I remember when I was little... Grandma will tell me a lot of stories... (even my mom dunno grandma had been sharing these stories with me cos both of us will stay up late at night and talk about a lot of things...)... *sigh*... But I can't remember most of them... And even if I do, I can only remember vaguely... I am not a filial grandchild... Sorry... Grandma stays in Kuala Kangsar and me, Taiping... So we have little time to bond but she would always make full use of time when we meet... You know, grandma is an expert in making CNY cakes and kuihs?? The kuih ka pek? Wow~! That was the most awesome kuih ka pek that I ever tasted... Seriously~! But somewhere down the line, grandma stopped making them because she doesn't have the energy anymore... Her body grew not one second younger but older... Weaker... I miss those kuih ka pek... And and her rice wine~! Fantabombaawesomelous~!!!I remember I first tasted her rice wine when I was 15 or so... It was also the first time she made rice wine in like a long time... It was just heavenly... By the way, it's non-alcoholic if you wanna know...
It was a cold November evening or so when my mom picked up the phone and was told by my aunty that grandma was not feeling well... She was at work and I was at school for some scout den cleaning up... So when I went home and got the news, there was this bad feeling... I think my whole family did... It was... time... She has been battling long enough... Even the strongest warriors need rest... It was time for her to go home... The last time when she was able to get out of bed was early December or somewhere there... I was still busy with early Christmas celebrations... And it was in these times that she accepted the Lord Jesus... Maybe she knew her time was now to be reconciled with the Lord... She was a strong buddhist who wouldn't be moved... But maybe she has seen the light and truth... She needed security which only God can give... And I am glad she did... God loves you, grandma... =)... It was her first Christmas, I believe... But it was also her last......
Before she 'went' on her journey home, she told my mom and aunties that she wanted to celebrate the new year... We all thought that it was CNY... Since she is not one who will celebrate Jan 1 like most of us do...Since we thought it was CNY, to celebrate it was totally mission impossible given her current state... Bed ridden, can't chew and talk properly.... How long would she last... How long does she need to suffer??? It wasn't fair... But... On Jan 1 2008, she left us... She... celebrated the new year... She stepped into the new year on time... Her wish was granted... When I got the news, I stood tall and still because grandma said... "A man has to be strong in will and might to protect others"... But grandma... my heart cried... My heart longs for your voice... I cannot imagine that... you would have leave us... But you... you told me to stand tall... So I will... For you... For you...

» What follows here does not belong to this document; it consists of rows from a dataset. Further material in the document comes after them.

O 0.733 1.781 31.926
Hf 1.783 3.455 32.132
Hf -2.659 6.598 32.065
Hf 4.116 6.634 32.065
Hf -0.354 9.905 32.117
O -3.5 4.803 32.249
O -1.718 8.408 32.276
O 2.764 5.18 32.43
O -1.862 1.559 32.901
O 0.125 4.284 32.935
O -6.28 4.781 32.918
O -4.379 7.48 32.887
O -1.883 6.138 33.825
O -6.443 9.23 33.796
O 0.369 9.275 33.816
O -4.029 12.608 33.793
O 0.872 6.543 34.417
O -3.69 9.814 34.361
Hf -0.433 5.062 34.783
Hf -4.909 8.246 34.764
Hf 1.87 8.248 34.765
Hf -2.617 11.483 34.775
Sr 0.565 1.887 34.925
Sr -3.855 5.068 34.884
Sr 3.042 4.992 34.968
Sr -1.47 8.22 34.978
O -1.599 3.447 35.201
O -6.045 6.635 35.224
O 0.936 4.327 36.159
O 2.993 7.199 36.157
O -3.548 7.56 36.154
O -1.524 10.404 36.165
O -1.213 5.991 36.471
O 0.718 8.7 36.464
O -5.7 9.207 36.471
O -3.769 11.916 36.464
O 0.74 1.773 37.326
O -3.748 4.988 37.326
Hf 1.833 3.422 37.79
Sr -1.636 3.474 37.791
Hf -2.654 6.638 37.79
Sr 0.814 6.586 37.79
Hf 4.137 6.637 37.79
Sr -6.123 6.69 37.791
Sr -3.673 9.801 37.79
Hf -0.35 9.853 37.79
O 2.93 5.067 38.251
O -1.557 8.283 38.251
O -1.536 1.359 39.119
O 0.393 4.067 39.111
O -6.023 4.574 39.119
O -4.094 7.282 39.111
O -3.782 2.964 39.422
O -1.848 5.678 39.429
O -8.27 6.179 39.422
O -6.335 8.893 39.429
O 0.687 6.674 40.288
O -3.8 9.89 40.288
Sr 0.608 1.865 40.748
Sr -3.879 5.08 40.748
Hf -0.41 5.029 40.751
Sr 3.058 4.979 40.751
Hf -4.898 8.245 40.751
Sr -1.429 8.194 40.751
Hf 1.893 8.245 40.751
Hf -2.594 11.46 40.751
O -1.507 3.382 41.213
O -5.995 6.598 41.213
O 1.028 4.382 42.07
O 2.963 7.096 42.077
O -3.459 7.598 42.07
O -1.524 10.312 42.077
O -1.213 5.991 42.392
O 0.718 8.7 42.385
O -5.7 9.207 42.392
O -3.769 11.916 42.385
O 0.74 1.773 43.247
O -3.748 4.988 43.247
Hf 1.833 3.422 43.711
Sr -1.636 3.474 43.712
Hf -2.654 6.638 43.711
Sr 0.814 6.586 43.71
Hf 4.137 6.637 43.711
Sr -6.123 6.69 43.712
Sr -3.673 9.801 43.71
Hf -0.35 9.853 43.711
O 2.93 5.067 44.172
O -1.557 8.283 44.172
O -1.536 1.359 45.04
O 0.393 4.067 45.032
O -6.023 4.574 45.04
O -4.094 7.282 45.032
O -3.782 2.964 45.343
O -1.848 5.678 45.35
O -8.27 6.179 45.343
O -6.335 8.893 45.35
O 0.701 6.666 46.237
O -3.786 9.882 46.237
Sr 3.065 4.975 46.63
Sr -1.422 8.19 46.63
Sr 0.622 1.854 46.718
Hf -0.438 5.04 46.688
Sr -3.865 5.069 46.718
Hf -4.925 8.255 46.688
Hf 1.875 8.268 46.69
Hf -2.612 11.483 46.69
O -1.425 3.323 47.145
O -5.912 6.539 47.145
O 1.076 4.334 47.922
O 3.022 7.061 47.929
O -3.411 7.549 47.922
O -1.465 10.277 47.929
O -1.322 5.923 48.298
O 0.752 8.829 48.292
O -5.809 9.138 48.298
O -3.735 12.044 48.292
Sr -1.654 3.495 49.639
Hf 1.696 3.6 49.636
Sr -6.142 6.71 49.639
Hf 3.926 6.716 49.639
Hf -2.791 6.816 49.636
Hf -0.561 9.931 49.639
O 0.821 1.717 49.671
O -3.666 4.933 49.671
Sr 0.665 6.699 49.73
Sr -3.822 9.914 49.73
O 3.196 4.882 50.181
O -1.291 8.097 50.181
O 0.277 4.49 50.595
O -4.21 7.705 50.595
O 2.629 7.776 50.596
O -1.858 10.992 50.596

The strained slab of Pnma SrHfO3(001) alone (28 Hf, 84 O and 28 Sr atoms), relaxed in r2SCAN+rVV10:
140
Lattice="4.6083 6.4309 0 -8.9742 6.4309 0 0 0 33.6" pbc="T T F"
O -1.097 5.545 6.963
O 1.168 8.704 6.962
O -5.584 8.761 6.963
O -3.32 11.919 6.962
O 0.462 1.953 7.372
O -4.025 5.168 7.371
Hf 1.974 3.22 7.912
Sr -1.481 3.345 7.861
O 2.87 5.095 7.887
Hf -2.513 6.436 7.912
Sr 0.846 6.543 7.9
Hf 4.357 6.545 7.91
Sr -5.968 6.561 7.86
O -1.617 8.31 7.888
Sr -3.64 9.758 7.9
Hf -0.13 9.76 7.91
O -1.558 1.181 9.284
O 0.541 4.114 9.282
O -6.044 4.397 9.284
O -3.946 7.329 9.282
O -3.799 2.996 9.604
O -1.895 5.656 9.607
O -8.287 6.211 9.605
O -6.382 8.872 9.608
O 0.582 6.733 10.385
O -3.904 9.948 10.385
Sr 3.031 4.98 10.823
Sr -1.456 8.196 10.823
Sr 0.598 1.855 10.918
Hf -0.385 5.009 10.873
Sr -3.889 5.071 10.918
Hf -4.872 8.225 10.873
Hf 1.903 8.204 10.872
Hf -2.583 11.419 10.872
O -1.502 3.361 11.318
O -5.99 6.576 11.318
O 1.037 4.405 12.21
O 2.927 7.054 12.216
O -3.45 7.621 12.21
O -1.56 10.27 12.216
O -1.217 5.975 12.52
O 0.714 8.684 12.513
O -5.704 9.19 12.52
O -3.773 11.899 12.513
O 0.736 1.756 13.375
O -3.751 4.972 13.375
Hf 1.829 3.406 13.839
Sr -1.64 3.458 13.84
Hf -2.658 6.621 13.839
Sr 0.811 6.569 13.838
Hf 4.134 6.621 13.839
Sr -6.127 6.673 13.84
Sr -3.676 9.785 13.838
Hf -0.353 9.836 13.839
O 2.926 5.051 14.3
O -1.561 8.267 14.3
O -1.539 1.342 15.168
O 0.389 4.05 15.16
O -6.026 4.558 15.168
O -4.098 7.266 15.16
O -3.786 2.947 15.471
O -1.852 5.661 15.477
O -8.273 6.163 15.471
O -6.339 8.877 15.477
O 0.683 6.658 16.337
O -3.804 9.873 16.337
Sr 0.605 1.848 16.797
Hf -0.414 5.013 16.8
Sr 3.054 4.962 16.799
Sr -3.882 5.064 16.797
Hf -4.901 8.228 16.8
Sr -1.433 8.178 16.799
Hf 1.89 8.228 16.8
Hf -2.597 11.444 16.8
O -1.511 3.366 17.261
O -5.998 6.581 17.261
O 1.025 4.366 18.119
O 2.959 7.08 18.126
O -3.462 7.581 18.119
O -1.528 10.295 18.126
O -1.217 5.975 18.441
O 0.714 8.684 18.433
O -5.704 9.19 18.441
O -3.773 11.899 18.433
O 0.736 1.756 19.296
O -3.751 4.972 19.296
Hf 1.829 3.406 19.759
Sr -1.64 3.458 19.761
Hf -2.658 6.621 19.759
Sr 0.811 6.569 19.759
Hf 4.134 6.621 19.759
Sr -6.127 6.673 19.761
Sr -3.676 9.785 19.759
Hf -0.353 9.836 19.759
O 2.926 5.051 20.221
O -1.561 8.267 20.221
O -1.539 1.342 21.088
O 0.389 4.05 21.08
O -6.026 4.558 21.088
O -4.098 7.266 21.08
O -3.786 2.947 21.391
O -1.852 5.661 21.398
O -8.273 6.163 21.391
O -6.339 8.877 21.398
O 0.698 6.649 22.285
O -3.789 9.865 22.285
Hf -0.442 5.023 22.737
Sr 3.061 4.958 22.679
Hf -4.929 8.239 22.737
Sr -1.426 8.174 22.679
Hf 1.871 8.251 22.738
Hf -2.616 11.466 22.738
Sr 0.619 1.837 22.766
Sr -3.868 5.053 22.766
O -1.429 3.307 23.193
O -5.916 6.522 23.193
O 1.072 4.317 23.97
O 3.019 7.045 23.978
O -3.415 7.532 23.97
O -1.468 10.26 23.978
O -1.326 5.907 24.346
O 0.748 8.812 24.341
O -5.813 9.122 24.346
O -3.739 12.028 24.341
O 0.818 1.701 25.719
Sr -1.658 3.478 25.688
Hf 1.692 3.584 25.685
O -3.669 4.916 25.719
Sr -6.145 6.694 25.688
Hf 3.922 6.7 25.688
Hf -2.795 6.799 25.685
Hf -0.565 9.915 25.688
Sr 0.661 6.682 25.779
Sr -3.826 9.897 25.779
O 3.193 4.865 26.229
O -1.294 8.081 26.229
O 0.273 4.473 26.643
O -4.214 7.689 26.643
O 2.626 7.76 26.645
O -1.862 10.975 26.645

The interface (24 Cu, 24 Ga, 28 Hf, 84 O, 48 Se and 28 Sr atoms), relaxed in r2SCAN+rVV10:
236
Lattice="4.6083 6.4309 0 -8.9742 6.4309 0 0 0 57.6" pbc="T T F"
Se -3.401 2.473 6.965
Se -5.584 8.904 6.965
Se -7.938 5.701 7.307
Se -1.146 5.7 7.307
Cu -1.494 3.41 7.911
Ga -5.898 6.819 7.885
Ga 0.893 6.819 7.885
Cu -3.676 9.841 7.911
Cu -6.474 9.459 9.107
Cu 0.317 9.459 9.107
Se 0.098 2.423 9.32
Se -4.485 5.522 9.315
Se 2.306 5.522 9.315
Ga -2.25 6.434 9.304
Ga 4.541 6.435 9.304
Se -2.085 8.853 9.32
Ga -1.067 3.226 11.275
Se -7.863 5.647 11.295
Se -1.071 5.647 11.295
Cu -5.586 6.423 11.26
Cu 1.205 6.423 11.26
Se -5.537 8.832 11.251
Se 1.254 8.832 11.251
Ga -3.25 9.657 11.275
Se -4.448 5.639 13.238
Se 2.343 5.639 13.238
Cu 0 0 13.254
Se 0.021 2.399 13.269
Ga -4.487 3.215 13.254
Ga 2.304 3.215 13.254
Cu -2.183 6.431 13.254
Se -2.161 8.83 13.269
Se -3.356 2.424 15.247
Cu -1.091 3.215 15.232
Se -1.07 5.615 15.216
Ga -5.579 6.431 15.232
Ga 1.213 6.431 15.232
Se -5.539 8.855 15.247
Cu -3.274 9.646 15.232
Se -3.253 12.045 15.216
Ga 0 0 17.209
Se 0.039 2.424 17.194
Cu -4.487 3.215 17.209
Cu 2.304 3.215 17.209
Se -4.466 5.615 17.225
Se 2.326 5.615 17.225
Ga -2.183 6.431 17.209
Se -2.144 8.855 17.194
Ga -1.091 3.215 19.187
Se -7.843 5.639 19.203
Se -1.052 5.639 19.203
Cu -5.579 6.431 19.187
Cu 1.213 6.431 19.187
Se -5.557 8.83 19.172
Se 1.234 8.83 19.172
Ga -3.274 9.646 19.187
Se -4.448 5.639 21.15
Se 2.343 5.639 21.15
Cu 0 0 21.165
Se 0.021 2.399 21.18
Ga -4.487 3.215 21.165
Ga 2.304 3.215 21.165
Cu -2.183 6.431 21.165
Se -2.161 8.83 21.18
Cu -1.091 3.215 23.143
Se -1.07 5.615 23.128
Ga -5.579 6.431 23.143
Ga 1.213 6.431 23.143
Cu -3.274 9.646 23.143
Se -3.253 12.045 23.128
Se -3.356 2.424 23.158
Se -5.539 8.855 23.158
Cu 2.23 3.321 25.035
Se -2.034 8.854 25.003
Ga -0.001 0.011 25.139
Se 0.019 2.44 25.083
Se -4.422 5.533 25.083
Ga -2.169 6.436 25.133
Se 2.295 5.687 25.186
Cu -4.35 3.121 25.27
Se -5.506 8.769 26.823
Cu -5.635 6.391 26.918
Ga -3.271 9.634 26.9
Ga -1.038 3.293 27.085
Se -1.102 5.692 27.18
Cu 1.193 6.387 27.225
Se -3.288 12.059 27.167
Se -3.311 2.395 27.339
Se -2.18 8.821 28.851
Ga -6.373 9.422 28.918
Se 0.166 2.427 28.972
Ga -4.697 3.616 28.98
Se -4.631 5.978 29.047
Cu 4.282 6.49 28.958
Se 2.196 5.293 29.18
Cu -2.283 6.429 29.308
O -5.496 8.861 30.512
O -1.005 5.77 30.681
O -4.581 3.51 30.874
O -0.11 0.338 31.043
Hf 0.475 4.872 31.587
O -2.894 9.683 31.623
Hf -4 8.009 31.686
O 1.545 6.568 31.793
Sr -4.991 11.065 31.835
Hf -1.536 1.385 31.899
Hf -6.073 4.604 31.886
Sr -2.746 4.705 31.97
Sr -7.25 7.926 31.951
Sr -0.499 7.889 31.965
O -0.52 3.135 32.052
O -5.045 6.322 32.181
O -2.955 2.402 33.177
O 1.888 4.107 33.152
O -7.502 5.483 33.158
O -2.62 7.335 33.152
O -4.886 8.832 33.285
O -0.412 5.55 33.361
O -0.813 10.197 33.503
O -0.938 0.677 33.621
O -3.01 4.88 34.379
O -7.392 8.017 34.371
Sr -0.521 3.118 34.674
Sr -5.027 6.335 34.737
Sr 1.643 6.304 34.69
Sr -2.837 9.528 34.729
Hf -3.919 3.131 34.81
Hf -8.428 6.338 34.808
Hf -1.673 6.314 34.771
Hf -6.171 9.557 34.756
O -0.476 7.921 35.133
O -4.959 11.13 35.166
O -2.514 2.535 36.117
O -0.649 5.197 36.142
O -7.014 5.73 36.118
O -5.102 8.432 36.114
O -0.282 0.891 36.407
O 1.648 3.6 36.4
O -4.769 4.107 36.407
O -2.839 6.816 36.4
O 1.792 6.319 37.262
O -2.695 9.534 37.262
Hf -1.724 1.538 37.726
Sr -2.742 4.701 37.726
Hf -6.211 4.753 37.726
Hf 0.581 4.753 37.726
Sr -7.229 7.917 37.726
Hf -3.906 7.968 37.726
Sr -0.584 8.021 37.727
Sr -5.071 11.236 37.727
O -0.627 3.183 38.187
O -5.114 6.399 38.187
O 1.445 8.613 39.047
O -3.042 11.829 39.047
O -0.484 5.905 39.055
O -4.971 9.12 39.055
O 1.757 4.295 39.358
O 3.691 7.008 39.365
O -2.73 7.51 39.358
O -0.796 10.224 39.365
O -2.87 4.79 40.224
O -7.357 8.005 40.224
Hf -3.967 3.145 40.687
Sr -0.498 3.094 40.687
Sr -4.985 6.31 40.687
Hf -8.454 6.36 40.687
Hf -1.663 6.36 40.687
Sr 1.66 6.411 40.684
Hf -6.15 9.576 40.687
Sr -2.827 9.627 40.684
O -0.455 7.929 41.149
O -4.942 11.144 41.149
O -2.528 2.498 42.006
O -0.593 5.212 42.013
O -7.015 5.713 42.006
O -5.08 8.427 42.013
O -0.282 0.891 42.328
O 1.648 3.6 42.321
O -4.769 4.107 42.328
O -2.839 6.816 42.321
O 1.792 6.319 43.183
O -2.695 9.534 43.183
Hf -1.724 1.538 43.647
Sr -2.742 4.701 43.646
Hf -6.211 4.753 43.647
Hf 0.581 4.753 43.647
Sr -7.229 7.917 43.646
Hf -3.906 7.968 43.647
Sr -0.584 8.021 43.648
Sr -5.071 11.236 43.648
O -0.627 3.183 44.108
O -5.114 6.399 44.108
O -0.484 5.905 44.976
O 1.445 8.613 44.968
O -4.971 9.12 44.976
O -3.042 11.829 44.968
O 1.757 4.295 45.279
O 3.691 7.008 45.285
O -2.73 7.51 45.279
O -0.796 10.224 45.285
O -2.799 4.739 46.142
O -7.286 7.954 46.142
Hf -3.997 3.174 46.623
Sr -0.529 3.153 46.571
Hf -1.647 6.346 46.615
Hf -8.484 6.39 46.623
Sr -5.016 6.369 46.571
Hf -6.134 9.562 46.615
Sr 1.678 6.389 46.658
Sr -2.809 9.605 46.658
O -0.49 7.953 47.053
O -4.977 11.169 47.053
O -2.496 2.373 47.81
O -6.983 5.589 47.81
O 1.422 3.696 47.977
O -3.065 6.912 47.977
O -0.677 5.372 48.153
O -5.165 8.588 48.153
O -0.29 0.854 48.305
O -4.777 4.069 48.305
Hf -1.852 1.705 49.538
Hf -6.34 4.921 49.538
O 1.772 6.34 49.453
Sr -0.493 7.976 49.535
O -2.715 9.555 49.453
Sr -4.98 11.191 49.535
Hf 0.774 4.551 49.598
Hf -3.713 7.767 49.598
Sr -2.756 4.751 49.709
Sr -7.243 7.966 49.709
O -0.593 3.176 50.104
O -5.08 6.392 50.104
O -3.274 2.56 50.549
O -7.761 5.776 50.549
O 2.191 3.709 50.624
O -2.296 6.925 50.624

The strained slab of Pnma SrHfO3(001) alone (28 Hf, 84 O and 28 Sr atoms), relaxed in r2SCAN+rVV10:
140
Lattice="4.6083 6.4309 0 -8.9742 6.4309 0 0 0 33.6" pbc="T T F"
O -0.171 0.531 6.924
O -4.658 3.746 6.924
O -1.01 5.794 6.882
O -5.497 9.01 6.882
O 1.751 6.345 7.377
O -2.736 9.56 7.377
Sr -0.552 7.981 7.773
Sr -5.039 11.197 7.773
Hf -1.588 1.38 7.931
Hf -6.075 4.595 7.931
Hf 0.407 4.952 7.894
Hf -4.08 8.168 7.894
O -0.587 3.164 8.04
Sr -2.828 4.754 7.954
O -5.074 6.38 8.04
Sr -7.315 7.97 7.954
O 1.469 8.654 9.182
O -3.018 11.869 9.182
O 1.873 4.139 9.313
O -2.614 7.354 9.313
O -0.25 5.77 9.533
O -4.737 8.985 9.533
O -0.943 0.682 9.645
O -5.43 3.897 9.645
O -2.847 4.784 10.427
O -7.334 7.999 10.427
Sr -0.51 3.128 10.826
Sr -4.997 6.343 10.826
Hf -3.936 3.128 10.86
Hf -8.423 6.344 10.86
Hf -1.67 6.378 10.873
Sr 1.706 6.378 10.91
Hf -6.157 9.593 10.873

I am sorry grandma... Sorry that I can't show you my beloved girlfriend, Esther... Sorry that I had not been paying attention to your stories and advices... Sorry for not loving you more... Sorry for not spending more time with you... Sorry... for being so late to realise that... Grandma... I miss you... Enjoy your life in Heaven... =) ... God is with you.... I am glad...
p.s A man has to be strong in will and might to protect others... I will always remember it... Thanks, grandma... I love you...
dear lil bro..be strong..i miss my grandpa too but time can't turn back..just be strong for the future ok?